Not all of the tools in each category will be covered, but I’ll present some of the major tools.

In this and future articles in the series, I use the Anaconda distribution of Python. It has some of the more current tools available, but it doesn’t have everything, so some tools that aren’t available in Anaconda won’t be presented.

In this article, I investigate compiling Python code with a just-in-time (JIT) compiler, a tool for compiling Python code into compiled C code that can be used as a module within Python, and a tool to compile existing C code into Python modules. The goal of all three of these tools is to make Python code faster.

Compiling Python with Numba

Numba is an open source JIT compiler that translates a subset of Python and NumPy code into fast machine code at run time; hence, the “JIT” designation. Numba uses the LLVM compiler library for ultimately compiling the code. You can also write CUDA kernels with Numba. Numba has support for automatic parallelization of loops, generation of GPU-accelerated code (both Nvidia and AMD), and the creation of universal functions (ufuncs) and C callbacks. The compiler is under continual development, with the addition of more capability, more performance, and more NumPy functions.

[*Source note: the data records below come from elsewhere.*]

Computed values

At the PBEsol level, As3Sb in Pm (under 2 GPa) shows a minimum optical phonon frequency ω_min at the Γ point (imaginary modes negative) of 61.61 cm^-1.

According to r²SCAN, WTi3O8 in Cm (-2.4% (001) biaxial strain) (remark: doubtful: the cell's symmetry or starting geometry may have kept it from a lower structure) has a mean atomic volume of 11.4 Å^3/atom.

At the r²SCAN level, Ta2Nb2VMoN6 in P-6 shows a mean atomic volume of 11.0 Å^3/atom.

Experiment gives unstrained CdS (sphalerite, F-43m) a band gap of 2.42 eV (298 K). According to TPSS, zinc-blende CdS (-2% (001) biaxial strain) has a computed bandgap energy of 1.31 eV.

According to PBE, Li4H3O3I in P21/m (fixed Li4H3O3Br cell) has a minimum optical phonon frequency ω_min at the Γ point (imaginary modes negative) of 54.50 cm^-1, an average ε_∞ of 2.725 and an orientationally averaged refractive index in the long-wavelength limit of 1.651.

In the lab, unstrained CoSi2 (Fm-3m) shows a volume of 12.87 Å³/atom (diffraction). According to AM05, fluorite-type CoSi2 in Fm-3m (-1.5% (001) biaxial strain) has a mean atomic volume of 12.3 Å^3/atom.

At the PET-OMat-S (machine-learned potential) level, Ga3PAs2 in P3m1 (under 4 GPa) shows a mean atomic volume of 21.6 Å^3/atom.

According to PBE, CdHgS2 in P-4m2 has a mean atomic volume of 26.7 Å^3/atom.

According to PBEsol, CsYCdSe3 in Cmcm (+1.2% [010]/[001] shear strain) has a mean nearest-neighbor separation of 2.816 Å, a distance from cadmium to the closest atom in its first coordination shell of 2.588 Å and a longest Cd bond length in the first coordination shell of 2.660 Å.

At the PBEsol level, SnTi2SiO8 in Cmm2 shows an effective mass of electrons of 1.54 m_0.

According to LDA, MgZnSe2 in P3m1 has a minimum optical phonon frequency ω_min at the Γ point (imaginary modes negative) of 49.36 cm^-1.

At the PBEsol level, LaIn3 in Pm-3m shows a DOS near E_F (about ±0.2 eV) of 0.525 states/eV per atom, a Voigt–Reuss–Hill shear modulus of 33.04 GPa, a Hill Young's modulus E_H of 83.50 GPa, an elastic stiffness coefficient c11 of 97.84 GPa, an elastic stiffness coefficient c12 of 39.40 GPa and an elastic stiffness coefficient c44 of 35.86 GPa.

Within HSE12s, In3SbSe2 (I4/mmm, no. 139) (remark: doubtful) is found to have a density of states within about 0.4 eV of the Fermi energy of 0.248 states/eV per atom. Within vdW-DF-cx, BaSr3O8 (Pmm2) is found to have a directionally averaged hole effective mass (harmonic mean) of 2.034 mₑ. The (010) face of ScAgSnS3 (Cmcm, no. 63) (6.8 Å film) was studied in PBEsol, where its ionization energy equals 5.27 eV. Within HSE06, the (010) face of LaGaSe2 (Pmc2_1, no. 26) (11.6 Å film) is found to have a theoretical electronic band gap of 0.86 eV. Within HSE06, the (110) face of SrPdTe (I4_1md, no. 109) (14.1 Å film) is found to have a surface energy σ of 0.50 J/m². Hf3ZrO (R-3m) was studied in r2SCAN, where its density of states within about 0.4 eV of the Fermi energy equals 0.682 states/eV per atom. GdScO3 (Pnma) was studied in PBEsol, where its elastic-constant Debye temperature T_D equals 510.2 K. Within HSEsol, Ca incorporated on the Ti sublattice (3-fold site) in Ti4AlN3 MAX phase (3.12% Ca) (remark: doubtful) is found to have a total magnetic moment per cell of 0.500 μ_B and a largest atomic spin magnetic moment of 0.073 μ_B. Within PBEsol, Cu3Sn2Bi (P6_3/mmc, no. 194) (remark: without LO-TO splitting) is found to have a highest Γ-point phonon frequency of 229 cm^-1. Within HSE12s, a neutral Si vacancy in Sr2MnSi2O7 (P-421m) (48-atom cell) (remark: doubtful) is found to have a theoretical largest E_g near the Fermi energy of 1.404 eV. Sr3Pd (Cmcm, no. 63) was studied in optB88-vdW, where its density of states within about 0.4 eV of the Fermi energy equals 0.664 states/eV per atom. Within PBEsol, AgCu3 (Imma, no. 74) is found to have a bulk modulus of 151 GPa. The (100) face of Zn4O3S (I-42m, no. 121) (9.6 Å film) was studied in PET-OMat-S (machine-learned potential), where its surface energy σ equals 1.41 J/m². As incorporated on the Ge sublattice in BaRh2Ge2 (I4/mmm, no. 139) (10% As) was studied in HSE06, where its density of states within about 0.4 eV of the Fermi energy equals 0.243 states/eV per atom. Within MS0, a sheet of Mn2Ga2Se5 (P-3m1) (2 layers) (remark: not the ground state) is found to have a work function of 3.98 eV. The (10-10) face of RhIn2 (P-62m, no. 189) (6.4 Å film) was studied in N12 (remark: doubtful: it includes the strain energy of another functional's geometry), where its surface energy σ equals 1.15 J/m². Within r2SCAN, Cu incorporated on the Cd sublattice (site 4 of 4) in ordered Cd0.8Zn0.2S0.8Te0.2 (R3m, no. 160) (1 in 16) is found to have an energy of substitution of 1.40 eV. A neutral Co-on-Rh antisite in Mn4RhCo3 (I4/mmm, no. 139) (32-atom cell, from the pure elements) was studied in r2SCAN, where its energy of formation equals 0.47 eV. Within AM05, Ga substituting for Sn (next to 3 S and 3 Te) in Pb4Sn2S3Te3 (P3m1) (1 in 6) (remark: doubtful) is found to have a total magnetic moment per cell of 0.011 μ_B and a largest atomic spin magnetic moment of 0.001 μ_B. Within r2SCAN-L, Pt incorporated on the Pd sublattice (next to 2 Cu, 2 In and 8 Pd) in Pd6CuIn (P4/mmm, no. 123) (1 in 24) is found to have a density of states within about 0.4 eV of the Fermi energy of 0.866 states/eV per atom. Within LDA, a neutral Ca vacancy in CaRuPd2Ga4 (R-3m) (32-atom cell) is found to have a density of states within about 0.4 eV of the Fermi energy of 0.413 states/eV per atom. Within BEEF-vdW, ordered PtSe1.4Te0.6 (P3m1, no. 156) is found to have a density of states within about 0.4 eV of the Fermi energy of 0.328 states/eV per atom. The (100) face of Mg6RhAg (I4/mmm, no. 139) (4.6 Å film) was studied in HSE06, where its work function equals 3.55 eV. Within r2SCAN, a neutral O interstitial in GeAl2O4 (Ama2) (42-atom cell) is found to have a theoretical largest E_g near the Fermi energy of 4.337 eV and a theoretical electronic gap between occupied and empty levels of 4.337 eV.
Calculations on monoclinic Mg₆SeSTe₄ in Cm with B1WC (remark: doubtful: it includes the strain energy of another functional's geometry) yield a mixing energy relative to Mg₃STe₂ and Mg₃SeTe₂ in the Imm2 structure of 0.397 meV per atom.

A ufunc operates on an ndarray, element by element. You can think of ufuncs as being a “vectorized” wrapper for a function that takes a fixed number of inputs and produces a fixed number of outputs. Ufuncs are very important to Numba.

Numba takes the Python function, optimizes it, and then converts it into Numba’s intermediate representation. Type inference follows, and the code is converted into LLVM-interpretable code. The resulting code is then fed to LLVM’s JIT compiler to output machine code.

You see the most benefit with Numba on functions that have a great deal of arithmetic intensity (lots of computations). An example would be routines that have loops. Although you can compile Python functions that don’t have loops, they might run slower than the original Python code.

Decorators

Decorators are a really cool part of Python that allow you to call higher order functions. A decorator function takes another function and extends it without explicitly modifying it. In essence, it is a wrapper to existing functions. An in-depth explanation is beyond the scope of this article focused on high-performance Python, but you can read about decorators online.

Numba uses decorators to extend the functions to be compiled by the JIT compiler and has a number of decorators that can be used as part of the JIT compiler, depending on how you import number:

  • @jit (compile Python code with automatic parallelization)
  • @njit (compile Python and ignore the GIL)
  • @generated_jit (flexible specializations)
  • @jitclass (compile Python classes)
  • @cfunc (create C callbacks)
  • @stencil (specify a stencil kernel)
  • @vectorize (allow scalar arguments to be used as NumPy ufuncs)

Even Nvidia GPUs have a decorator,

  • @cuda.jit

as do AMD ROCm GPUs:

  • @roc.jit

Before I show examples, remember that when using a decorator, the code has to be something Numba can compile and have relatively high arithmetic intensity (e.g., loops). Numba can compile lots of Python code but if it runs slower than the native Python code, why use it?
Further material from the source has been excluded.